Clashes begin to surface when examining Gen Y and entrepreneurship. While many managers (58%) are willing to offer Gen Y workers chances to engage in new business opportunities, only 40% of Gen Y are actually interested in doing so. This is compounded by the desire for more feedback and mentors from Gen Y. Fifty-three per cent stated a mentoring relationship would help them to become a more productive worker.
This demonstrates that both sides act in good faith, with managers wishing to give Gen Y the freedom they are believed to want, although in some instances leaving Gen Y uncertain and lost in the process.
“Managers should be setting proper expectations, giving [Gen Y] career support and help them develop the skills they will need today and in the future,” Dan Schawbel, founder of Millennial Branding and author of Promote Yourself: The New Rules for Career Success, said.

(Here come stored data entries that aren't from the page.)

Properties predicted by machine learning for known or invented materials

When ML MoS$_2$ on a Bi(01$\bar{1}$2) electrode is calculated with ML-r2SCAN+rVV10 with HSE06 band edges (remark: this method failed a lab check), the Schottky barrier height for electrons is 0.3 eV.

We ran ML-r2SCAN+rVV10 with HSE06 band edges on monolayer SnSe2 on TiN(110) (remark: this method failed a lab check) and found that its Schottky barrier height for electrons is 0.1 eV.

When ML antimonene on a Pt$_3$Sn(111) electrode is calculated with ML-r2SCAN+rVV10 with HSE06 band edges (remark: this method failed a lab check), the Schottky barrier height for electrons is 0.8 eV.

When ML BiOBr on a Sb(0001) electrode is calculated with ML-r2SCAN+rVV10 with HSE06 band edges (remark: this method failed a lab check), the Schottky barrier height for electrons is -0.2 eV.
Properties predicted by machine learning for materials that may not exist (not calculations).

We ran ML-r2SCAN on Sc₅Ag₃ (P4/mmm, tetragonal) and found that its average interband contribution to Im(ε) in the 800–2500 nm range is 30.7. When TaSi₂(0001) on top of Cr₂O₃(101̄1), lattice match 2 is calculated with ML-r²SCAN+rVV10, the shortest interatomic distance across the interface is 1.81 Å. We ran ML-r²SCAN+rVV10 shifted to the HSE06 gap on Hg₂ZnTe₂S (Cmc2₁, orthorhombic) and found that its predicted absorption edge offset above E_g is 0.085 eV. We ran ML-r2SCAN on LaCd₂ZnN (Cmcm, orthorhombic) and found that its ε_2 at 1.5 eV excluding the intraband (Drude) term is 14.7. When Ac2Pt2O7 (Fd-3m) is calculated with ML-r2SCAN, the binding energy of the hole polaron is 90 meV. We ran ML-r2SCAN on VPd (P4/mmm) and found that its ε_2 at 1.25 eV excluding the intraband (Drude) term is 37.6. When AlGaN₂(100) [wurtzite (11-20)] on top of MgF₂(101), lattice match 2 is calculated with ML-r²SCAN+rVV10, the shortest interatomic distance across the interface is 1.80 Å. We ran ML-r²SCAN+rVV10 with HSE06 band edges on the AgTaF₆(001)/trigonal La₂O₃(0001) heterojunction, lattice match 2 and found that its barrier height for electrons going from the substrate to the film is -1.73 eV.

Within ML-r²SCAN+rVV10 with HSE06 band edges, a trigonal Sb₂Te (0001) contact to tetragonal BaO₂ (001) (remark: this method failed a lab check) is found to have an electron Schottky barrier of 2.37 eV.
a cubic NiAl (111) contact to monoclinic Ga₂O₃ (100) was studied in ML-r²SCAN+rVV10 with HSE06 band edges (remark: this method failed a lab check), where its electron Schottky barrier equals 0.02 eV.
At the ML-r2SCAN+rVV10 with HSE06 band edges level, cubic ZrMo$_{2}$(110)/tetragonal Pb$_{2}$ZrTiO$_{6}$(110) [perovskite (100)] (remark: this method failed a lab check) shows an electron barrier of 0.51 eV.
According to ML-r2SCAN+rVV10 with HSE06 band edges, tetragonal TaMoN(001)/orthorhombic MgGeN$_{2}$(010) (remark: this method failed a lab check) has an electron barrier of 1.60 eV.
According to ML-r2SCAN+rVV10 with HSE06 band edges, cubic ThTe(100)/tetragonal ZnSb$_{2}$O$_{6}$(100) (remark: this method failed a lab check) has an electron barrier of -0.70 eV.
According to ML-r2SCAN+rVV10 with HSE06 band edges, cubic LaNi$_{2}$(100)/orthorhombic Sr$_{3}$GeO(010) (remark: this method failed a lab check) has an electron barrier of 0.63 eV.
According to ML-r2SCAN+rVV10 with HSE06 band edges, TaN(10$\bar{1}$0) [P$\bar{6}$2m]/tetragonal GeO$_{2}$(110) (remark: this method failed a lab check) has an electron barrier of 0.17 eV.
According to ML-r2SCAN+rVV10 with HSE06 band edges, P63/mmc Zr3Al3C5(0001) on I-42d CuBS2(110) (remark: this method failed a lab check) has an electron barrier of 1.25 eV.
According to ML-r2SCAN+rVV10 with HSE06 band edges, Pnma NiGe(101) on Pm-3m SrTiO3(110), fit 2 (remark: this method failed a lab check) has an electron barrier of 0.21 eV.
At the ML-r2SCAN+rVV10 with HSE06 band edges level, orthorhombic HfGe$_{2}$(021)/orthorhombic SiSe$_{2}$(010) (remark: this method failed a lab check) shows an electron barrier of 0.79 eV.
According to ML-r2SCAN+rVV10 with HSE06 band edges, I4/mmm Pt2Si(101) on Pm-3m Ca3SnO(110) (remark: this method failed a lab check) has an electron barrier of 0.68 eV.
According to ML-r2SCAN+rVV10 with HSE06 band edges, orthorhombic LaRh(010)/monoclinic Mg$_{3}$P$_{2}$O$_{8}$(011) (remark: this method failed a lab check) has an electron barrier of 1.66 eV.
According to ML-r2SCAN+rVV10 with HSE06 band edges, cubic Sr$_{3}$SnO(110)/trigonal SiO$_{2}$(10$\bar{1}$0) (remark: this method failed a lab check) has an electron barrier of 2.48 eV.
According to ML-r2SCAN+rVV10 with HSE06 band edges, cubic Co(110)/cubic ScF$_{3}$(110) (remark: this method failed a lab check) has an electron barrier of 2.41 eV.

B1 Ba1 Na1 S3 (space group No. 12), (13-1) face, from the bulk band edges / ML-r2SCAN+rVV10 / ionisation energy 4.9 eV
RaSc4O7 (space group P63/m), (10-11) surface, from the bulk band edges / ML-r2SCAN+U / ionisation energy 5.3 eV
In2GeSe5 (space group C2221), (010) surface, from the bulk band edges / ML-HSE06 / ionisation energy 6.4 eV
H1 Na1 O9 Si3 Sr2 (space group No. 2), (010) face, from the bulk band edges / ML-r2SCAN / ionisation energy 6.1 eV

Neural-network predictions

| crystal | space group | method | remark | result |
|---|---|---|---|---|
| GaAs(110)/AgI(110) interface | - | ML-r2SCAN+rVV10 | this method failed a lab check | work of separation 0.40 J/m^2 |
| CsLaLi2N2 | Immm | ML-r2SCAN meta-GGA | - | effective mass (holes) 1.58 m₀ |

* Ca₂FeZn (No. 38): ML-r2SCAN Drude plasma frequency 2.7 eV
* Be₄ReB₅Pt₃W₂ (No. 156): ML-r2SCAN Drude plasma frequency 3.8 eV
* VPd₆Mn (No. 123): ML-r2SCAN Drude plasma frequency 3.6 eV
* Hf₃₀Zn₃Au₅O₂ (No. 146): ML-r2SCAN Drude plasma frequency 1.8 eV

# Values estimated by a neural network for materials that may not exist (not calculations)

compound	space group	case	functional	remark	result
RuAl(110)/corundum-structured In₂O₃(011̄2) interface	-	-	ML-r2SCAN+rVV10 with HSE06 band edges	-	electron barrier -0.4 eV
Yb₃Ge₅ on top of diamond(100)	-	-	ML-r2SCAN with HSE06 band edges	this method failed a lab check	electron barrier 4.5 eV
Tb₃MoB₇	No. 63	-	ML-PBEsol	-	phonon-limited resistivity at 300 K 74 μΩ cm
Sc₄FeAs₂S₁₀	No. 57	neutral iron vacancy, Fe-rich limit	ML-r2SCAN	-	formation energy 0.6 eV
ML estimates for known or invented materials (not calculations):

Within ML-r2SCAN+rVV10, Rh(001) on AlN(11−20) (wurtzite structure) (remark: this method failed a lab check) is found to have a work of separation of 2.72 J m-2.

A fitted model's guesses.

fcc Au, silver dissolved at low concentration
functional: ML-DFT-r2SCAN
heat of solution from its element: -0.20 eV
In3AsP2 in Cc, O on P's site by ML-r²SCAN+rVV10 with HSE06 band edges (remark: further charges may be stable) -> (+/0) level relative to the valence band maximum 1.0 eV
LuRu2P2 in I4/mmm by ML-r2SCAN -> bare plasma frequency ωpl 4.4 eV
LiMg2Al3Te7 in P31, Al vacancy by ML-HSE06 (remark: further charges may be stable) -> (0/−) level relative to the valence band maximum 0.9 eV
InCu2GeTe3Pt3 in Pmmm by ML-r2SCAN -> compression modulus 102 GPa
F5Ac4 in P63/mcm by ML-r2SCAN -> compression modulus 54 GPa
Ti3B2OsN2 in C2/m by ML-r2SCAN (remark: without LO-TO splitting) -> highest phonon wavenumber at q = 0 (without LO–TO splitting) 789 cm⁻¹
NaIrOF3 in Ama2 by ML-r²SCANh (remark: without LO-TO splitting) -> highest phonon wavenumber at q = 0 (without LO–TO splitting) 791 cm⁻¹
KBiCo2Cl8 in R-3 by ML-r²SCAN+U+rVV10 -> estimated electronic band gap 3.3 eV
SrHo2Te4 in I-42d by ML-r²SCAN+rVV10 -> r2SCAN-BTE orientationally averaged lattice thermal conductivity at room temperature in the isotopically pure limit 0.9 W/(m K)
a-Si49Ga22Al29 by ML-r2SCAN (remark: a learned potential made the glass) -> static dielectric constant 16
amorphous 24.4Al2O3-24.4B2O3-19.3La2O3-31.9SiO2 (mol%) by ML-r²SCAN with HSE06's shift (remark: a learned potential made the glass; this method failed a lab check) -> estimated optical band gap (Tauc) 6.5 eV
Y15Bi3Te9S3O in P4/mmm by ML-r2SCAN -> bare plasma frequency ωpl 3.0 eV
CsMgCrCl6 in P312 by ML-r²SCAN+U+rVV10 -> mh 12 m0
MgMnAu4 in P4/mmm by ML-r2SCAN -> compression modulus 119 GPa
Ni(001) on top of K2NiF4-type Sr2TiO4(001) by ML-r²SCAN+rVV10 with HSE06 band edges -> n-type Schottky barrier 0.6 eV
Sr2CaSb2 in Ibam, Co replacing Ca, in the growth limit that most favours this defect by ML-r²SCAN+rVV10 with HSE06 band edges (remark: further charges may be stable) -> formation energy for EF in the middle of the band gap 1.4 eV
hafnium germanate in C2/c by ML-r2SCAN -> ε_inf 4.2
Ca2ZnAsN in P21/m by ML-r2SCAN (remark: without LO-TO splitting) -> highest phonon wavenumber at q = 0 (without LO–TO splitting) 625 cm⁻¹
copper cadmium germanium selenide in I-42m, paired Cd-on-Cu and Cu-on-Cd antisites, charge: 0 by ML-r2SCAN -> formation energy of a close antisite pair 0.3 eV
β-(Al0.375Ga0.625)2O3/β-Al1.5In0.25Ga0.25O3 interface, strained to β-Al1.5Ga0.5O3 (−201) by an ML model of a dielectric-dependent hybrid with spin–orbit coupling (remark: this method failed a lab check) -> conduction band offset (second layer relative to the first layer) 0.4 eV
Pt3C in P-3m1, paired C-on-Pt and Pt-on-C antisites, charge: 0 by ML-r2SCAN -> formation energy of a close antisite pair 4.6 eV
Ti2TaAlC2 in P63/mmc by ML-r²SCAN+rVV10 -> compression modulus 188 GPa
Ba3Ti2O7 in I4/mmm by an ML model of a calculation of effective masses (r²SCAN on HSE06's structure, without spin-orbit coupling) -> mean hole effective mass mh* 2.7 m0
ZnCo4Al in C2/m by ML-r2SCAN -> bare plasma frequency ωpl 5.8 eV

# Output of a DFT surrogate for materials that may not exist (not simulated directly)

tetragonal RbAgO(110) grown on rhombohedral KErTe2(10-14) by ML-r²SCAN+rVV10 with HSE06 band edges (remark: 4f levels left out) -> valence offset (film less substrate) -1.85 eV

compound & space group & theory & ε$_{2}$ at 1.25 eV excluding the intraband (Drude) term \\
\hline
Ag$_{2}$AlGaSc$_{4}$ & #166 & ML-r2SCAN meta-GGA & 19.4 \\
GeRhRuTh & #119 & ML-r2SCAN meta-GGA & 20.0 \\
Values estimated by a neural network for known or invented materials.

Re(10-10) contact to ML PbI2 by ML-r2SCAN+rVV10 with HSE06 band edges (remark: this method failed a lab check) → electron barrier height -0.14 eV
NiAl(110) contact to ML GeS by ML-r2SCAN+rVV10 with HSE06 band edges (remark: this method failed a lab check) → electron barrier height 1.15 eV
monolayer ZrNCl on Pb(100) by ML-r2SCAN+rVV10 with HSE06 band edges (remark: this method failed a lab check) → electron barrier height 0.17 eV
Cu3Au(111) contact to ML PbI2 by ML-r2SCAN+rVV10 with HSE06 band edges (remark: this method failed a lab check) → electron barrier height 0.00 eV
Formula; Symmetry; Theory; Spin-splitting energy ΔE (VB) [meV]
K5AtCl4; C2/m; ML-r2SCAN + SOC; 0.00
Cs₂NaAgCl₄; R-3; ML-r2SCAN + SOC; 0.00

{"compound": "Y3Pd3Al8", "space_group": "C2/m", "method": "ML-r²SCAN", "Young's modulus [GPa]": 140}
{"compound": "Th3Dy2As", "space_group": "P-3m1", "method": "ML-r2SCAN+rVV10", "Young's modulus [GPa]": 88}
{"compound": "NaMgSb", "space_group": "P63mc", "method": "ML-r2SCAN+rVV10", "Young's modulus [GPa]": 51}
{"compound": "Fe2ScHfO6", "space_group": "R3", "method": "ML-r2SCAN+U", "Young's modulus [GPa]": 200}
{"compound": "KRa4Mg3F14", "space_group": "Fmm2", "method": "ML-r²SCAN", "Young's modulus [GPa]": 74}
{"compound": "Hf18C12Te5", "space_group": "P-62m", "method": "ML-r²SCAN", "Young's modulus [GPa]": 254}
{"compound": "Cs2Rb(CO3)2", "space_group": "C2/m", "method": "ML-r²SCAN", "Young's modulus [GPa]": 23.3}
{"compound": "Y3Bi2Te", "space_group": "C2/m", "method": "ML-r2SCAN+rVV10", "Young's modulus [GPa]": 94}
{"compound": "BeCdGe2As4", "space_group": "I-42m", "method": "ML-r2SCAN+rVV10", "Young's modulus [GPa]": 102}
{"compound": "Sc8PdZn2", "space_group": "C2/m", "method": "ML-r²SCAN", "Young's modulus [GPa]": 81}
{"compound": "Ti4AlFeRuPt3", "space_group": "R-3m", "method": "ML-r²SCAN", "Young's modulus [GPa]": 200}
{"compound": "ZrFSe", "space_group": "Cm", "method": "ML-r2SCAN+rVV10", "Young's modulus [GPa]": 79}
{"compound": "Zr2RuSi2", "space_group": "P4/mbm", "method": "ML-r²SCAN", "Young's modulus [GPa]": 259}
{"compound": "CaNi7O9", "space_group": "P4/mmm", "method": "ML-r²SCAN", "Young's modulus [GPa]": 222}
{"compound": "Na2F6Ir", "space_group": "Fm-3m", "method": "ML-r2SCAN+rVV10", "Young's modulus [GPa]": 38.2}
{"compound": "InAu2W4", "space_group": "C2/m", "method": "ML-r²SCAN", "Young's modulus [GPa]": 167}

Estimates, from a fitted model

For each compound: ML-estimated formation enthalpy [eV atom⁻¹]; ML-estimated thermal conductivity [W/m·K]; ML-estimated volume per atom V₀ [Å³]
MgP = -0.68, 3.64, 19.67
Mn(CH3)2Br2 = -0.35, 1.80, 13.46
MnHg2Ge = -0.01, 9.4, 19.79
Tb3NiInS7 = -1.68, 1.21, 21.0
cubic Nd2Mn2O7 [Fd-3m, No. 227] = -2.88, 3.90, 11.63
BeCd3S4 = -0.86, 3.38, 21.8
BaFe2 = 0.20, 5.4, 22.3
LiH4ClO4 = -0.76, 1.20, 10.30
Cu2Pd = -0.11, 215, 12.80
LaSbAl2As2 = -0.84, 3.12, 25.2
B3Co = -0.19, 21.5, 7.31
ScBi4BrO7 = -1.76, 0.94, 16.81
YRu2 = -0.26, 13.8, 17.71
TlAgS2 = -0.19, 1.06, 25.0
TiTc2 = -0.34, 22.7, 15.15
HfFe = -0.29, 57, 15.66
Li2H2SeRh5 = -0.32, 28.4, 11.34
Ge0.97Sn0.03S = -0.35, 1.58, 21.0
Cs2SeBr6 = -1.08, 0.498, 34.1
Ni(GaH4)2 = 0.04, 3.72, 10.97
KTl = -0.21, 3.03, 35.9
NbPO4 = -2.65, 3.63, 12.68
Ba7MnN4 = -0.61, 0.89, 31.1
Zr2ReW = -0.18, 36.9, 18.61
A fitted model's guesses for possibly hypothetical materials (not calculations):

| Crystal | Space group | Case | Method | Result |
|---|---|---|---|---|
| CuIr3LuB(0001) slab | No. 191 | - | ML-r2SCAN | adsorption energy of H2O calculated with the r²SCAN functional -0.95 eV |
| MoO3 | Pnma | (100) surface | an ML model of the study of adsorption in HSE06 (starting from r2SCAN's structures) | E_ads of CO (HSE06) -0.21 eV |
| PdPtSi2 | P-1 | (01-2) surface | ML-RPBE | RPBE ΔE_ads(*O) -0.68 eV |
| MnPtGe(001) slab | No. 129 | - | ML-RPBE | RPBE ΔE_ads(*S) -0.61 eV |
| Ga2BaO4(001) slab | No. 4 | - | ML-r2SCAN | H adsorption energy (r2SCAN) -0.05 eV |
| Mg8Pt | I4/mmm | (110) surface | ML-r2SCAN | adsorption energy of CO calculated with the r²SCAN functional -0.82 eV |
| Ag3Er2LiGe2Se4(112) slab | No. 129 | - | ML-RPBE | RPBE ΔE_ads(*O) -0.05 eV |
| Ni2MgCe2(001) slab | No. 127 | - | ML-r2SCAN | H adsorption energy (r2SCAN) -0.67 eV |
| In2Nb2ZrMg4(0001) slab | No. 164 | - | ML-RPBE | OOH adsorption energy using the revised PBE functional of Hammer, Hansen and Nørskov 2.37 eV |
| SrSi2(01-11) slab | No. 164 | - | an ML model of the study of adsorption in HSE06+D4 (starting from r2SCAN's structures) | E_ads of OH (HSE06+D4) -1.48 eV |
| Cu2MgGeSe4 | Pmn21 | (010) surface | an ML model of the study of adsorption in HSE06 (starting from r2SCAN's structures) | E_ads of CO (HSE06) -0.42 eV |
| Si2BP(001) slab | No. 25 | - | ML-RPBE | CO adsorption energy using the revised PBE functional of Hammer, Hansen and Nørskov -0.91 eV |
| Co9Lu3B8O19(100) slab | No. 11 | - | an ML model of the study of adsorption in HSE06+D4 (starting from r2SCAN's structures) | ΔE_ads of F (HSE06-D4) -1.25 eV |
| Zn8Cu4Y(103) slab | No. 139 | - | ML-RPBE | RPBE ΔE_ads(*H) -0.20 eV |
| Pd4DyGe3(102) slab | No. 123 | - | ML-RPBE | RPBE ΔE_ads(*O) -0.46 eV |
| Co3Ni4Ge(110) slab | No. 229 | - | ML-RPBE | CO adsorption energy using the revised PBE functional of Hammer, Hansen and Nørskov -1.51 eV |
| PtRu3Cu5Cd3Gd12(210) slab | No. 216 | - | an ML model of the study of adsorption in HSE06 (starting from r2SCAN's structures) | energy of carbon adsorption with the Heyd–Scuseria–Ernzerhof (HSE06) functional 1.84 eV |
| Ca2As2O7(100) slab | No. 74 | - | an ML model of the study of adsorption in HSE06+D4 (starting from r2SCAN's structures) | ΔE_ads of F (HSE06-D4) 0.61 eV |
| MgIr2 | P63/mmc | (10-10) surface | an ML model of the study of adsorption in HSE06+D4 (starting from r2SCAN+rVV10's structures) | E_ads of CO (HSE06+D4) -2.45 eV |
| Co3Ir3Al2 | P4/mmm | (102) surface | an ML model of the study of adsorption in HSE06+D4 (starting from r2SCAN+rVV10's structures) | ΔE_ads of O (HSE06-D4) -0.49 eV |
| Al2Mn4GeSi2(100) slab | No. 12 | - | ML-r2SCAN | F adsorption energy (r2SCAN) -1.51 eV |
| Pt4Y3Si4(121) slab | No. 71 | - | ML-r2SCAN | N adsorption energy (r2SCAN) -1.20 eV |
| Ti2Zr4ErS10(301) slab | No. 136 | - | ML-r2SCAN | adsorption energy of CO calculated with the r²SCAN functional -1.32 eV |
| ScSn2 | Cmmm | (130) surface | ML-r2SCAN | Cl adsorption energy (r2SCAN) -2.21 eV |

Br3Ga2P (I-42d)
functional: ML-r2SCAN
effective hole mass: 1.53 m_0

C7H4N2O2(011) surface (P212121)
functional: ML-r2SCAN
ionization potential: 6.04 eV

HfYLaON glass (27.4 at.% Hf, 6 at.% Y, 4.1 at.% La, 47.5 at.% O and 15 at.% N)
functional: ML-r²SCAN+rVV10
remark: a learned potential made the glass
E: 135 GPa

MgSi3(10-10) surface (P63/mmc)
functional: ML-RPBE
DFT-RPBE OOH adsorption energy: 2.61 eV

Sc4In2CN (P-3m1), (0001) surface
functional: ML-BEEF-vdW, on RPBE's structures
BEEF-vdW hydrogen adsorption energy E_ads: -1.29 eV

Ge1−xSnx (x = 0.0625)–InxGa1−xP (x = 0.625) heterointerface on Si0.4375Ge0.5625(001)
functional: ML-HSE06 + SOC
remark: this method failed a lab check
valence-band edge of Ge0.9375Sn0.0625 above that of In0.625Ga0.375P: 1.08 eV

B16BrH14NS4 (P21)
functional: ML-r²SCAN+rVV10
effective hole mass: 9.6 m_0

ordered Ba0.75Ca0.25CeP2(10-14) surface (R-3m), from the bulk band edges
functional: ML-HSE06
ionization potential: 4.26 eV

## β-Ga2O3 (-201) contacted by Zr2Pd
ML-r2SCAN results
γ_int: -4.00 J/m²

## BP (110) contacted by IrGa
ML-r2SCAN results
γ_int: 1.24 J/m²

## InAlAs2 (001) contacted by Pd2As
ML-r2SCAN results
γ_int: 0.56 J/m²

## TaRu on CdS(10-10)
ML-r2SCAN results
γ_int: 0.33 J/m²

## GaN (0001) contacted by CoGa
ML-r2SCAN results
γ_int: 1.36 J/m²

## SiGe (001) contacted by NbCr2
ML-r2SCAN results
γ_int: 0.55 J/m²

## Si (110) contacted by PtSn2
ML-r2SCAN results
γ_int: 0.62 J/m²

## N-terminated diamond (110) contacted by In
ML-r2SCAN results
γ_int: 4.95 J/m²

## InGaP2 (110) contacted by EuSi2
ML-r2SCAN results
γ_int: -0.19 J/m²

## BAs (110) contacted by Y5Sn3
ML-r2SCAN results
γ_int: -0.44 J/m²

## ZnO (0001) contacted by Zr2Cu
ML-r2SCAN results
γ_int: -4.96 J/m²

## ZrOs2 on Ge(111)
ML-r2SCAN results
γ_int: 0.50 J/m²

## Ga2AsSb (001) contacted by Cu2Sb
ML-r2SCAN results
γ_int: 0.52 J/m²

## AlGaSb2 (110) contacted by TaPt2
ML-r2SCAN results
γ_int: 0.42 J/m²

## InGaP2 (110) contacted by Ni4B3
ML-r2SCAN results
γ_int: 1.08 J/m²

## AlP (001) contacted by Ta2B
ML-r2SCAN results
γ_int: 1.36 J/m²

## NbPt2 on N-terminated diamond(111)
ML-r2SCAN results
γ_int: 5.06 J/m²

## NbIr3 on 6H-SiC(0001)
ML-r2SCAN results
γ_int: 1.29 J/m²

## GaN (000-1) contacted by Zr2Rh
ML-r2SCAN results
γ_int: -1.37 J/m²

## 6H-SiC (0001) contacted by ScRe2
ML-r2SCAN results
γ_int: 0.82 J/m²

## V2B3 on BAs(001)
ML-r2SCAN results
γ_int: 2.17 J/m²

## H-terminated diamond (111) contacted by VH2
ML-r2SCAN results
γ_int: 0.56 J/m²

## AuGa2 on 6H-SiC(0001)
ML-r2SCAN results
γ_int: 1.60 J/m²

## 4H-SiC (0001) contacted by WSi2
ML-r2SCAN results
γ_int: 2.44 J/m²

## Si (110) contacted by Ni2Ge, with P segregated at the interface
ML-r2SCAN results
γ_int: 0.26 J/m²

## Ge (111) contacted by Mg2Er
ML-r2SCAN results
γ_int: -0.97 J/m²

## NiSb on InAlAs2(001)
ML-r2SCAN results
γ_int: 0.90 J/m²

## SrGe on 6H-SiC(000-1)
ML-r2SCAN results
γ_int: 1.81 J/m²

## AlSb (110) contacted by AuGa
ML-r2SCAN results
γ_int: 0.49 J/m²

## InAlAs2 (001) contacted by Ni2B
ML-r2SCAN results
γ_int: 1.31 J/m²

## c-BN (110) contacted by Sc
ML-r2SCAN results
γ_int: 0.25 J/m²

## α-Ga2O3 (0001) contacted by ScSi
ML-r2SCAN results
γ_int: -5.18 J/m²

# Properties predicted by machine learning for known or invented materials

[ML-r2SCAN] Ag2 Au1 Bi1 S4 in Pmn2_1: hole effective mass = 0.86 m_0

Estimates, from a fitted model

compound | ML-estimated shear modulus [GPa]
NbGaFe2: 120
SnNi2: 49.5
Ti0.9Ga0.1: 51
PdCa: 22.4
Gd0.02Mg0.98H2O2: 37.0
BTe0.1S0.9: 37.0
Ni2O: 56
Li3CeYb2Sn3: 29.3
Dilute-limit Pt incorporation in zirconium in P63/mmc was studied in ML-DFT-r2SCAN, where its solution energy relative to the elemental solute equals -1.3 eV.
glassy Ta0.32Ti0.3Mg0.21Si0.17O1.95 was studied in ML-DFT-HSE06 (remark: a learned potential made the glass), where its estimated band gap Eg including band-tail states equals 4.4 eV.
AgAlSnSe4 in I-4 was studied in ML-r2SCAN+rVV10 (remark: without LO-TO splitting), where its highest-frequency Γ mode without LO–TO splitting equals 361 cm^-1.
the (110) Cu2RuAl surface in Fm-3m was studied in ML-DFT-r2SCAN, where its WF equals 4.8 eV.
OsBrO3H in P21/c was studied in ML-r2SCAN+rVV10, where its mh* equals 3.1 m0.
Within ML-DFT-r2SCAN, F in Al at 500 K is found to have a Gibbs energy of GB segregation of -0.8 eV.
Within ML-HSE06 with spin-orbit coupling, Sr4Bi2Sb in I-42d is found to have an estimated energy band gap of 0.0 eV.
cesium hexafluorobismuthate in R-3 was studied in ML-DFT-HSE06, where its ε∞ equals 2.1.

Instead of branching out on their own, Gen Y employees seek freedom in mobility within the organisation. Forty-eight per cent of Gen Y workers surveyed expressed an interest in moving to other positions within the organisation.
They may also expect advancement faster: 66% of Gen Y workers feel it should take at least four years to become a manager, compared to 75% of managers feeling the same.
Digital autonomy is also important to Gen Y, with 69% believing they should have the rights to their social media profiles, including those they use during work hours. Fifty-four per cent of managers agree.
Do you find Gen Y and upper management clashing in your workplace? How have you resolved these conflicts?